Undoubtedly, what today menaces Western security, is much altered, and, in an era further soured by media-savvy terrorists, sceptics argue, the UN languishes, rather than acts. Powerful political and cultural enemies oppose it as merely old-style colonialism, clad in new-fangled semantics, and not as is claimed, adhering to a universalist language of moral rightness, in deciding what action (if any), it should take in any given situation: this hardly-disguised self-interest, never more on show when military force deployed. The West merely continues to prey on the non-Western world.
Criticism often comes from inside the Western world itself. Notably from humanitarian organizations, most famously perhaps, in Amnesty International’s criticising the UN’s failure to intervene in 1990s genocidal Rwanda.
This however, as with much non-Western criticism of the UN, has both utility and purpose, standing apart from the chaff and bluff that today preoccupies our ratings-fixated media, albeit admittedly, only meeting public demand, and much preferring the sensational over substance. This then, helps separate what is merely news from what is ‘newsworthy’, and unfortunately, good news, and consequently much of the UN’s unappreciated peace-keeping, life-saving humanitarian work, does not a ‘news’ story make.

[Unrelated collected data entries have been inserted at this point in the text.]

Simulation summary

a stack of MoS2, MoS2 and WS2 (bottom to top) in AbA CaC AcA stacking, sites lettered from the bottom, anions in capitals, strained to a common lattice by r2SCAN+rVV10 (remark: not checked against measurements) => vertical distance between the adjacent surface atomic planes of layers 1 and 2, counted from the bottom 3.100 Å, vertical distance between the adjacent surface atomic planes of layers 2 and 3, counted from the bottom 3.130 Å
a 4-layer stack of MoSe2 in AbA BcB AbA BaB stacking, sites lettered from the bottom, anions in capitals by r2SCAN+rVV10 => vertical distance between the adjacent surface atomic planes of layers 1 and 2, counted from the bottom 3.253 Å, vertical distance between the adjacent surface atomic planes of layers 2 and 3, counted from the bottom 3.246 Å, vertical distance between the adjacent surface atomic planes of layers 3 and 4, counted from the bottom 3.255 Å
van der Waals stack of 4 WSe2 monolayers in AbA/CaC/BcB/CbC registry, stacking listed bottom to top, anions in uppercase by LDA (remark: not checked against measurements) => vertical distance between the adjacent surface atomic planes of layers 1 and 2, counted from the bottom 3.082 Å, vertical distance between the adjacent surface atomic planes of layers 2 and 3, counted from the bottom 3.089 Å, vertical distance between the adjacent surface atomic planes of layers 3 and 4, counted from the bottom 3.066 Å
5-layer stack of MoS2 in AbA BcB CaC BcB AbA stacking, stacking listed bottom to top, anions in uppercase by LDA (remark: not checked against measurements) => vertical distance between the adjacent surface atomic planes of layers 1 and 2, counted from the bottom 2.889 Å, vertical distance between the adjacent surface atomic planes of layers 2 and 3, counted from the bottom 2.898 Å, vertical distance between the adjacent surface atomic planes of layers 3 and 4, counted from the bottom 2.898 Å, vertical distance between the adjacent surface atomic planes of layers 4 and 5, counted from the bottom 2.889 Å
3-monolayer-thick InSe film stacked AbbA/BccB/CaaC from bottom to top, stacking listed bottom to top, anions in uppercase by rev-vdW-DF2 (remark: not checked against measurements) => vertical distance between the adjacent surface atomic planes of layers 1 and 2, counted from the bottom 3.007 Å, vertical distance between the adjacent surface atomic planes of layers 2 and 3, counted from the bottom 3.007 Å
MoSe2/WSe2/WSe2 van der Waals heterostructure (bottom/middle/top) in the AbA/BaB/AbA configuration, stacking sequence read from the bottom up, capital letters denote anions, lattice-matched by strain by r2SCAN+rVV10 (remark: not checked against measurements) => vertical distance between the adjacent surface atomic planes of layers 1 and 2, counted from the bottom 3.259 Å, vertical distance between the adjacent surface atomic planes of layers 2 and 3, counted from the bottom 3.265 Å
5-layer stack of WS2 in AbA BcB CaC AcA CbC stacking, stacking listed bottom to top, anions in uppercase by rev-vdW-DF2 (remark: not checked against measurements) => vertical distance between the adjacent surface atomic planes of layers 1 and 2, counted from the bottom 3.051 Å, vertical distance between the adjacent surface atomic planes of layers 2 and 3, counted from the bottom 3.050 Å, vertical distance between the adjacent surface atomic planes of layers 3 and 4, counted from the bottom 3.055 Å, vertical distance between the adjacent surface atomic planes of layers 4 and 5, counted from the bottom 3.051 Å
a 5-layer stack of BN in Ab Bc Ca Bc Ca stacking, sites lettered from the bottom, anions in capitals by rev-vdW-DF2 (remark: not checked against measurements) => vertical distance between the adjacent surface atomic planes of layers 1 and 2, counted from the bottom 3.272 Å, vertical distance between the adjacent surface atomic planes of layers 2 and 3, counted from the bottom 3.261 Å, vertical distance between the adjacent surface atomic planes of layers 3 and 4, counted from the bottom 3.258 Å, vertical distance between the adjacent surface atomic planes of layers 4 and 5, counted from the bottom 3.269 Å
stack of α-In2Se3 (fourfold side down), α-In2Se3 (fourfold side down) and α-In2Se3 (fourfold side up) (bottom to top) in AbBcA BaAcB AcBbA stacking, stacking listed bottom to top, anions in uppercase by LDA (remark: not checked against measurements; rough, as the gap is nearly or fully closed) => vertical distance between the adjacent surface atomic planes of layers 1 and 2, counted from the bottom 2.843 Å, vertical distance between the adjacent surface atomic planes of layers 2 and 3, counted from the bottom 2.647 Å
4-layer stack of H-MoTe2 in AbA CaC AcA CaC stacking, stacking listed bottom to top, anions in uppercase by optB86b-vdW (remark: not checked against measurements) => vertical distance between the adjacent surface atomic planes of layers 1 and 2, counted from the bottom 3.452 Å, vertical distance between the adjacent surface atomic planes of layers 2 and 3, counted from the bottom 3.414 Å, vertical distance between the adjacent surface atomic planes of layers 3 and 4, counted from the bottom 3.409 Å
4-layer stack of WSi2N4 in AbBcBbA BcCaCcB CaAbAaC AbBcBbA stacking, stacking listed bottom to top, anions in uppercase by r2SCAN+rVV10 => vertical distance between the adjacent surface atomic planes of layers 1 and 2, counted from the bottom 2.996 Å, vertical distance between the adjacent surface atomic planes of layers 2 and 3, counted from the bottom 2.992 Å, vertical distance between the adjacent surface atomic planes of layers 3 and 4, counted from the bottom 2.996 Å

From the laudable if misguided belief that war between nations might one day be eliminated, the UN was born. A symbol of repression for some, a beacon invested with aspiring values and hope for others, in either case, it remains more relevant today than ever. Is it idealistic? Yes! And too-often, falls short of the values it claims to represent. Yet, to paraphrase the poet Robert Browning, even though for what we aim far exceeds our grasp, we must nevertheless strive at reaching, otherwise ‘… what’s a heaven for?’